Task details:
Your response should consist solely of the lines from the one containing "O4 0.0812 0.0646 0.1292" through the final line of the entries, repeated exactly.

[Items from a dataset]
Start of Block

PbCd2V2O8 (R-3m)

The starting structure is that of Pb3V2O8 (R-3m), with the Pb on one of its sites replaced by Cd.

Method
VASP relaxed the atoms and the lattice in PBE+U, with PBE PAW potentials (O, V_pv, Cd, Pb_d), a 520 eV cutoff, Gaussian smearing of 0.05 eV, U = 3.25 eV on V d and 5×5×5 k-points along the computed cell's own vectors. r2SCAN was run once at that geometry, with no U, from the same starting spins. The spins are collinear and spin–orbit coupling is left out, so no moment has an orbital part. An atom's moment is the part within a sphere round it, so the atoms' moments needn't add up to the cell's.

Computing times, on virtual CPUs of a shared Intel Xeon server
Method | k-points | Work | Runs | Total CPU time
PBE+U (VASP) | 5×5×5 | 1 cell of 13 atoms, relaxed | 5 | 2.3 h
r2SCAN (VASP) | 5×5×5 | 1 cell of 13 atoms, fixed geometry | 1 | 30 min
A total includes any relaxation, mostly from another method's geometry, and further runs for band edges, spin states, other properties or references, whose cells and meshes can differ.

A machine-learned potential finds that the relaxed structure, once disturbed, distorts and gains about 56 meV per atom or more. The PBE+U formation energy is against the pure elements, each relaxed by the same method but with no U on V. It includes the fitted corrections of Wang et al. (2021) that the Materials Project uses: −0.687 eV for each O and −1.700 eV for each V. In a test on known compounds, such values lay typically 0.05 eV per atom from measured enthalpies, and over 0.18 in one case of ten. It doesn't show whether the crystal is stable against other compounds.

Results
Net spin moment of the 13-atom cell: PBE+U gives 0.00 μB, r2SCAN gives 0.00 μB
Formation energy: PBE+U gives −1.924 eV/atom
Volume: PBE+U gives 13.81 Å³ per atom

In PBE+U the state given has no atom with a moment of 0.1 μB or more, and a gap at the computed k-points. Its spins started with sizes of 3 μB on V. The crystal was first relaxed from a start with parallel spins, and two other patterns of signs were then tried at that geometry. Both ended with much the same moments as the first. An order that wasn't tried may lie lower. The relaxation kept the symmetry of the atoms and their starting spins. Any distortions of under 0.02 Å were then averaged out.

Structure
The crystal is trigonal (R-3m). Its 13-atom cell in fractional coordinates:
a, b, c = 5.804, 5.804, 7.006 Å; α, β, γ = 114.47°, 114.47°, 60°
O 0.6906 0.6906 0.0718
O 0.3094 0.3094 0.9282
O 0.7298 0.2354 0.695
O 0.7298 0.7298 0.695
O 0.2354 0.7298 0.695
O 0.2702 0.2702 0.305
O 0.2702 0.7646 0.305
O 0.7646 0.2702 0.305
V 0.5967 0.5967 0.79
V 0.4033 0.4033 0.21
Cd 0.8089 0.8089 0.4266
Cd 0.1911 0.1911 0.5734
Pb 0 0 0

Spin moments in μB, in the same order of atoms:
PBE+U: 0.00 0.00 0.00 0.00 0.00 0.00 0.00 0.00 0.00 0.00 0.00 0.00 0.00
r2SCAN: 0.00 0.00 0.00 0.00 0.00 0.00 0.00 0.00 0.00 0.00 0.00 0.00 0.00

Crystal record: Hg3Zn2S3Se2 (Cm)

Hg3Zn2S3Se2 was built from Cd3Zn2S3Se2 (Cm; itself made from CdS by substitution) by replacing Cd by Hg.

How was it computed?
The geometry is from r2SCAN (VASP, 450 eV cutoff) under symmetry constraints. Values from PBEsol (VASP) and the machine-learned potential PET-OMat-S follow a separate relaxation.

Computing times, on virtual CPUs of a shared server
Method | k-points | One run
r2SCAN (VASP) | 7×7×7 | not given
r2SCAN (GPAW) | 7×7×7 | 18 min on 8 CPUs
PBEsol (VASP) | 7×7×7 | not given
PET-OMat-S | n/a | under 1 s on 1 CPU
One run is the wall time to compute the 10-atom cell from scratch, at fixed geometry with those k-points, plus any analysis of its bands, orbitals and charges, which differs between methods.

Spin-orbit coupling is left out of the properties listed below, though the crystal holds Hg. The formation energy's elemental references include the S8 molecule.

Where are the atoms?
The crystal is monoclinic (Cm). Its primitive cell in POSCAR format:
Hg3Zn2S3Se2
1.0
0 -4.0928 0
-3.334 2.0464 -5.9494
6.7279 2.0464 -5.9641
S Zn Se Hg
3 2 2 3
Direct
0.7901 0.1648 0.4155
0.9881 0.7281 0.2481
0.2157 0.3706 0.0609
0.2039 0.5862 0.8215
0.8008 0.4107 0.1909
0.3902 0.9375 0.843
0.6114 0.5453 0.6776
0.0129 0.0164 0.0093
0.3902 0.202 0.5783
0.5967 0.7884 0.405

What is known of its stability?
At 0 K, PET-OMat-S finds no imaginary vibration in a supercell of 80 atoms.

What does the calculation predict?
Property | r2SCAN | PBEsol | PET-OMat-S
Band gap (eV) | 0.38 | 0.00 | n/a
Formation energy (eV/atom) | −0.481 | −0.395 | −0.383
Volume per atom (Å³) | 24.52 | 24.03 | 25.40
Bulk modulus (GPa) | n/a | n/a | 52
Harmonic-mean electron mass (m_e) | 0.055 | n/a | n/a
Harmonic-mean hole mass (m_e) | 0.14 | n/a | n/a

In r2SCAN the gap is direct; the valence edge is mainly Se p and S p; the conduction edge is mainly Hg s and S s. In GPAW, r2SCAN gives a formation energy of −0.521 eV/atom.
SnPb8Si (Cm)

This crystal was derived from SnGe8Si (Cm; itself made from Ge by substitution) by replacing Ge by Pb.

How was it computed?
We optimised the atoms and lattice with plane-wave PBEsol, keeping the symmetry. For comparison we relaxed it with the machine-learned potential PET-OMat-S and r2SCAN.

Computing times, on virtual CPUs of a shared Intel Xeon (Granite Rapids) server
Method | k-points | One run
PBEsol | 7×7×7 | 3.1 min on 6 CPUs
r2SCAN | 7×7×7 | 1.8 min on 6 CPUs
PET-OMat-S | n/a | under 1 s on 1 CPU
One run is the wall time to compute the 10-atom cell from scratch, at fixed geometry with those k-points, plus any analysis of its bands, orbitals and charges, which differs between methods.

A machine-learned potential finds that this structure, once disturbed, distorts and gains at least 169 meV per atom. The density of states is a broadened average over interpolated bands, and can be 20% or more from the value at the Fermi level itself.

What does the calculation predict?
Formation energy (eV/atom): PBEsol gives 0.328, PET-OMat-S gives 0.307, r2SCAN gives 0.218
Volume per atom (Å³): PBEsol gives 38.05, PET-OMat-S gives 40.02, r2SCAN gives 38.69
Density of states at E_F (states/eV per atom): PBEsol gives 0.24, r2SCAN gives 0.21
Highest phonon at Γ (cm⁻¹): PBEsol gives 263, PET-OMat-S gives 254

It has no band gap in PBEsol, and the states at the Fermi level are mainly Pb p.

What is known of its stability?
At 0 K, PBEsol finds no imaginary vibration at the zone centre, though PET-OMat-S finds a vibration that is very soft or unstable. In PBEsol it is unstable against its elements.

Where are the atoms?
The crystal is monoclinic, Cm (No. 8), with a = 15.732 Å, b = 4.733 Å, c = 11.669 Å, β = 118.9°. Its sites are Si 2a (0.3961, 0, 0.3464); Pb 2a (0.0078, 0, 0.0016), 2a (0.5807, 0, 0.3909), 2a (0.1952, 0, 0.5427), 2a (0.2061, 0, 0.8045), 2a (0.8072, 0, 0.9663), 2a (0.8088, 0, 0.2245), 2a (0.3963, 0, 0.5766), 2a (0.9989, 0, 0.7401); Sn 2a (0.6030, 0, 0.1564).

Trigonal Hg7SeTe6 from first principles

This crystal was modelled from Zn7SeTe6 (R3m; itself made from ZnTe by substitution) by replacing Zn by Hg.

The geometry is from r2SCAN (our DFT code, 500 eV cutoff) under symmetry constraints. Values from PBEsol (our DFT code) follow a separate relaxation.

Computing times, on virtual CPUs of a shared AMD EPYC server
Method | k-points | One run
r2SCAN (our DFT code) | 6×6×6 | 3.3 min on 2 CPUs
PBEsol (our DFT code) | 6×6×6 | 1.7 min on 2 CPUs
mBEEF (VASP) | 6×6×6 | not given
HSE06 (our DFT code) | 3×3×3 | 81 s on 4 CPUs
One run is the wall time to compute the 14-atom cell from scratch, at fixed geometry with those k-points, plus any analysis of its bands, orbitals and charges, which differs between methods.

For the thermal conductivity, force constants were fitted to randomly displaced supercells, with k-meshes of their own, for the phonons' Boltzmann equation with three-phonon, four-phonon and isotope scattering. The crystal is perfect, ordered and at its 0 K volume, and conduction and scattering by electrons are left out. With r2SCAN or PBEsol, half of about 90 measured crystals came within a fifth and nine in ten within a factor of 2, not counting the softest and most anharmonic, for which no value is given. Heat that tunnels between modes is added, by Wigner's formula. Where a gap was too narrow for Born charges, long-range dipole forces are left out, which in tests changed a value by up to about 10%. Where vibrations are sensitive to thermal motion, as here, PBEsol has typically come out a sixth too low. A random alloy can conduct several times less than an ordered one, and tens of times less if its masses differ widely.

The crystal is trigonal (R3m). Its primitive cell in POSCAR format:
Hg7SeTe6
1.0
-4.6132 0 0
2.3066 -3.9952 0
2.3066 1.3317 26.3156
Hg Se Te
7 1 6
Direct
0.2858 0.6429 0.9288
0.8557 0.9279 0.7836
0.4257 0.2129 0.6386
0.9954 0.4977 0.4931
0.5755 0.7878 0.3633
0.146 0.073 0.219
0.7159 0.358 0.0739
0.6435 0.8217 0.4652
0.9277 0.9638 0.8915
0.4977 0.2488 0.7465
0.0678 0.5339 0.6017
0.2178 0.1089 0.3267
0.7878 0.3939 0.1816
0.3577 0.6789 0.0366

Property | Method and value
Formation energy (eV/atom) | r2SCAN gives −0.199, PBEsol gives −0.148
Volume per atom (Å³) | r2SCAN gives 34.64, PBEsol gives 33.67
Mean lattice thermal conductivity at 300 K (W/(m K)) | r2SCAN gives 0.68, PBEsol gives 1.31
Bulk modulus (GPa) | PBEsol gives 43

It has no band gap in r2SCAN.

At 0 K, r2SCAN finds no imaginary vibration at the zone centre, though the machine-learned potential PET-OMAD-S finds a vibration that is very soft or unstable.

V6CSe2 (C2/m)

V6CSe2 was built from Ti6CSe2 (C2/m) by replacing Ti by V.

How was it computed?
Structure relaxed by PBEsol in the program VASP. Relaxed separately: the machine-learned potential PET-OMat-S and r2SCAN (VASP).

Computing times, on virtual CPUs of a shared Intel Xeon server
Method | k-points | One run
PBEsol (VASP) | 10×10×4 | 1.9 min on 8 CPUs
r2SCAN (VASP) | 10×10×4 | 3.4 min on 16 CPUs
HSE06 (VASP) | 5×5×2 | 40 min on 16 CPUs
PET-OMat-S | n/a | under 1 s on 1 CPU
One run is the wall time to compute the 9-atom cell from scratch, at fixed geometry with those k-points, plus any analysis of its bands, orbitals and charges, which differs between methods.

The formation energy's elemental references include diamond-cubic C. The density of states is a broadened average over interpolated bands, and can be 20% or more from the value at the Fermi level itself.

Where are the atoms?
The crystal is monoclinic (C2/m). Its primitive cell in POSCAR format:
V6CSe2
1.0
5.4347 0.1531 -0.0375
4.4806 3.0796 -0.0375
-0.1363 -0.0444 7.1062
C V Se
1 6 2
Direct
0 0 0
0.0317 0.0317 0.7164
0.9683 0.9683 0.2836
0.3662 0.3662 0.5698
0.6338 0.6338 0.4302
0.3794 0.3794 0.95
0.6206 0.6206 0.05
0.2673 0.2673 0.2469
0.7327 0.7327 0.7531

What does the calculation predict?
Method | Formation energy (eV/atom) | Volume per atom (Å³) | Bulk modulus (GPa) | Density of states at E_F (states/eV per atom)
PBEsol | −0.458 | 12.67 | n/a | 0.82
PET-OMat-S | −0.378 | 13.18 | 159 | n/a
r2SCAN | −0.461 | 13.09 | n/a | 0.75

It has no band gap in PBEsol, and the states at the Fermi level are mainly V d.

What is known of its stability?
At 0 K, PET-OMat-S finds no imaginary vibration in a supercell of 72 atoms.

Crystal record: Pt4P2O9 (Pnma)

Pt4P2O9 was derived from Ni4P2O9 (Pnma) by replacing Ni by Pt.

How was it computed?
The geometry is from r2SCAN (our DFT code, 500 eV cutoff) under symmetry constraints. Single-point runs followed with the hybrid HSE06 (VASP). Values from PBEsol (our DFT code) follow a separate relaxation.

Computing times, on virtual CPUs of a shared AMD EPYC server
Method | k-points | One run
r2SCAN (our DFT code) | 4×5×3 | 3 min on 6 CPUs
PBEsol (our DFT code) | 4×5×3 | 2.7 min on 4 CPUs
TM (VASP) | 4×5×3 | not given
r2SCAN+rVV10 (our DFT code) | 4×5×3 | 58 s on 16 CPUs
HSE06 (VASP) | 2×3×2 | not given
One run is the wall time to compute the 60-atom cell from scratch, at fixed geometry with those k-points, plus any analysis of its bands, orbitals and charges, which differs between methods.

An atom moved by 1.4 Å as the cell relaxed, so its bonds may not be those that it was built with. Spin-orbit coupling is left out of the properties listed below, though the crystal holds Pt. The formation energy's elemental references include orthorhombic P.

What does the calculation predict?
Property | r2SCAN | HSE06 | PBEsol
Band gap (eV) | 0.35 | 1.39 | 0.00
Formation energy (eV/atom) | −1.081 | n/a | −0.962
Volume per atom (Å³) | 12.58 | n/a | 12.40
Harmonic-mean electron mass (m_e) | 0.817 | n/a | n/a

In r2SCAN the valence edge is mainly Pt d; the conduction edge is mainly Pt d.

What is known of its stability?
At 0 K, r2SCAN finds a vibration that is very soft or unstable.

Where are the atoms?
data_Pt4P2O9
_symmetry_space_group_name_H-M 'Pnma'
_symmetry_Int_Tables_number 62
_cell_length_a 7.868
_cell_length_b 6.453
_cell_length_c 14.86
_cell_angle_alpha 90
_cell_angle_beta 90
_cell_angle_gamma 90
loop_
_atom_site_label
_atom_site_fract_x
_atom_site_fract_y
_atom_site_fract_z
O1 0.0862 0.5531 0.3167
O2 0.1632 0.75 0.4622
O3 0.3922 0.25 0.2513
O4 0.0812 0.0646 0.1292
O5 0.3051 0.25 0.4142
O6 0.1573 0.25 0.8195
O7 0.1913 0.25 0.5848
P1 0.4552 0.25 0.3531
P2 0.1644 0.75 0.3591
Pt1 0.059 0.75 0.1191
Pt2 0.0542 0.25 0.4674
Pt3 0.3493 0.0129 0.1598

End of Block

Task result:
O4 0.0812 0.0646 0.1292
O5 0.3051 0.25 0.4142
O6 0.1573 0.25 0.8195
O7 0.1913 0.25 0.5848
P1 0.4552 0.25 0.3531
P2 0.1644 0.75 0.3591
Pt1 0.059 0.75 0.1191
Pt2 0.0542 0.25 0.4674
Pt3 0.3493 0.0129 0.1598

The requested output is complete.